Western Earthmoving is using the internet of things to track utilisation and determine maintenance schedules for 150 heavy earthmoving assets it has on civil sites.
The Sydney-based civil engineering business’s fleet is worth over $30 million and is deployed primarily to residential and industrial subdivisions.
The company is two years into a technology-based transformation that has seen it address many operational challenges by implementing a construction industry-specific configuration of Salesforce.
Salesforce acts as a single platform to resolve many of Western Earthmoving’s business challenges, “managing site processes (e.g. site induction), contract management (e.g. notices of delay), workplace health and safety, asset management, job management and field service,” according to technology partner Carnac Group.
Western Earthmoving recognised profitability could be improved by optimising utilisation of its assets and by using data to better forecast future trends in civil contracting and construction.
Prior to using IoT, Western Earthmoving relied on machinery operators to manually log engine usage hours, which did not always occur.
It was performing maintenance on heavy earthmoving equipment mostly based on the last service, and did not have visibility into whether the machinery was over- or under-worked.
Through its work with Carnac Group, a “proprietary API” was introduced to “draw actual engine running hours directly from each machine.”
“All new equipment purchased is now installed with this technology and older machines are retrofitted,” Carnac Group said.
“We have since iterated further by developing the capability for field staff to log machinery faults which automatically creates workshop service tickets.”

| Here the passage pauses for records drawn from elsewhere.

O 1.516 -3.965 3.318
H 1.85 -3.109 2.952
H 2.092 -4.148 4.075
O 3.457 1.126 -0.859
H 2.658 0.56 -0.767
H 3.105 1.886 -1.37
O -0.952 2.776 4.4
H -1.223 2.416 3.533
H -0.012 2.548 4.464
O 2.474 -1.597 2.319
H 1.872 -0.837 2.215
H 2.982 -1.651 1.476
O -3.828 3.042 0.596
H -3.168 2.554 1.131
H -4.269 3.635 1.223
O -1.896 4.191 -1.047
H -2.64 3.873 -0.485
H -1.118 3.743 -0.664
O -2.247 2.761 -3.406
H -2.145 3.294 -2.58
H -2.519 1.87 -3.09
O 0.305 2.157 -4.088
H -0.638 2.41 -3.89
H 0.507 2.562 -4.945
O -3.588 -5.082 1.608
H -4.143 -5.856 1.428
H -2.864 -5.137 0.946
O 1.77 3.017 -2.036
H 1.257 2.732 -2.847
H 1.919 3.97 -2.133
O 3.939 -1.852 -0.054
H 3.176 -1.975 -0.656
H 4.284 -0.975 -0.286

A dissolved species with 12 outer waters (6 C, 31 H, 22 O and 1 W atoms, charge -1, singlet), relaxed in B3LYP-D4 in a continuum of water:
60
pbc="F F F"
W -1.1 0.735 0.367
O 0.17 -0.657 0.954
C 1.562 -0.475 0.811
C 2.004 -1.013 -0.562
C 1.211 -0.412 -1.693
O 0.274 0.377 -1.502
O 1.562 -0.767 -2.891
C 2.315 -1.234 1.924
C 1.899 -0.818 3.322
O 0.863 -1.232 3.833
O 2.67 0.014 3.993
C 1.821 1.055 0.86
O 0.756 1.758 0.873
O 2.968 1.53 0.835
H 3.073 -0.826 -0.74
H 1.858 -2.105 -0.589
H 2.073 -2.299 1.812
H 3.393 -1.104 1.775
O -2.236 -0.286 -0.51
O -1.383 2.371 -0.595
O -1.889 1.052 1.88
H 0.881 -0.367 -3.592
H 3.515 0.301 3.509
H -0.868 3.206 -0.37
O -2.351 -3.743 -2.814
H -2.497 -3.561 -1.851
H -1.468 -4.14 -2.864
O 4.781 0.913 2.766
H 4.306 1.12 1.929
H 5.434 0.234 2.534
O -2.825 -2.973 -0.233
H -2.727 -2.001 -0.351
H -2.051 -3.206 0.339
O -0.182 0.148 -4.477
H -0.977 -0.333 -4.116
H -0.335 1.076 -4.168
O -0.617 -3.288 1.338
H -0.314 -2.358 1.227
H 0.09 -3.824 0.948
O -0.061 4.601 -0.088
H 0.92 4.458 -0.075
H -0.216 5.248 -0.793
O -2.322 -0.996 -3.275
H -2.269 -0.698 -2.342
H -2.301 -1.979 -3.213
O 0.042 -0.283 6.329
H 0.378 -0.605 5.462
H 0.823 -0.27 6.901
O 2.663 4.204 0.049
H 2.821 3.275 0.336
H 3.095 4.274 -0.816
O -5.211 -3.562 1.018
H -5.543 -4.355 0.572
H -4.356 -3.361 0.567
O -3.948 2.798 -1.594
H -3.043 2.668 -1.235
H -3.881 3.595 -2.139
O -0.742 2.629 -3.38
H -0.966 2.457 -2.44
H -1.541 3.035 -3.752

A dissolved species with 12 outer waters (6 C, 31 H, 22 O and 1 W atoms, charge -1, singlet), relaxed in B3LYP-D4 in a continuum of water:
60
pbc="F F F"
W -1.583 0.173 -0.396
O -0.874 -1.338 0.625
C 0.506 -1.535 0.797
C 1.051 -2.38 -0.372
C 0.69 -1.814 -1.718
O -0.052 -0.835 -1.867
O 1.207 -2.43 -2.744
C 0.779 -2.277 2.123
C 0.247 -1.545 3.34
O -0.945 -1.555 3.628
O 1.092 -0.868 4.094
C 1.171 -0.134 0.736
O 0.381 0.792 0.351
O 2.375 0.025 0.988
H 2.144 -2.488 -0.313
H 0.624 -3.395 -0.316
H 0.255 -3.242 2.065
H 1.854 -2.471 2.211
O -2.765 -0.713 -1.359
O -1.279 1.636 -1.562
O -2.536 0.92 0.869
H 0.821 -2.04 -3.61
H 2.06 -0.902 3.793
H -0.665 2.409 -1.324
O 0.348 3.624 -1.133
H 1.112 3.227 -1.614
H 0.648 3.709 -0.193
O 3.632 2.46 0.708
H 3.19 1.582 0.792
H 4.327 2.456 1.384
O 0.029 1.379 -4.084
H -0.523 1.362 -3.274
H 0.074 0.446 -4.378
O 2.204 2.201 -2.619
H 2.827 2.696 -3.173
H 1.508 1.872 -3.241
O -4.898 -2.215 -0.504
H -5.671 -1.975 -1.037
H -4.155 -1.694 -0.889
O -4.718 -0.681 1.87
H -4.864 -1.254 1.086
H -3.986 -0.097 1.59
O -2.513 -1.709 -3.939
H -2.582 -1.372 -3.014
H -2.78 -2.639 -3.886
O 3.569 -0.825 3.276
H 4.024 -0.064 3.668
H 3.316 -0.541 2.368
O 1.362 3.898 1.407
H 0.994 3.326 2.121
H 2.224 3.472 1.192
O -1.942 1.123 3.572
H -1.687 0.198 3.759
H -2.192 1.104 2.622
O 0.557 2.259 3.505
H -0.36 1.886 3.527
H 1.126 1.473 3.511
O 0.023 -1.388 -4.79
H -0.932 -1.549 -4.547
H 0.149 -1.744 -5.683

The project now means maintenance is tailored to each machine based on usage. And a dashboard makes it easy to plan that work, said Ivan Bate, technology transformation manager at Western Earthmoving.
“The mechanic workshop manager can have a look at all the service tickets coming up over a week, over two week, or the next month, and start to plan his servicing activities,” Bate said.
IoT data could also help Western Earthmoving sell used machinery. "We have a complete trail of our servicing of equipment that’s really easy to find. If we want to export that information because we want to sell that piece of machinery, we can really easily spit out an auditable service record, which increases resale value,” Bate said.
The change from the broader transformation is profound.
Two years ago, Western Earthmoving did not have a technology program or an IT team.
But its managing director Graham Ragg saw the need to transform, leading a push from the top down that has driven a 20 percent growth in revenue despite contracting market conditions within the construction industry.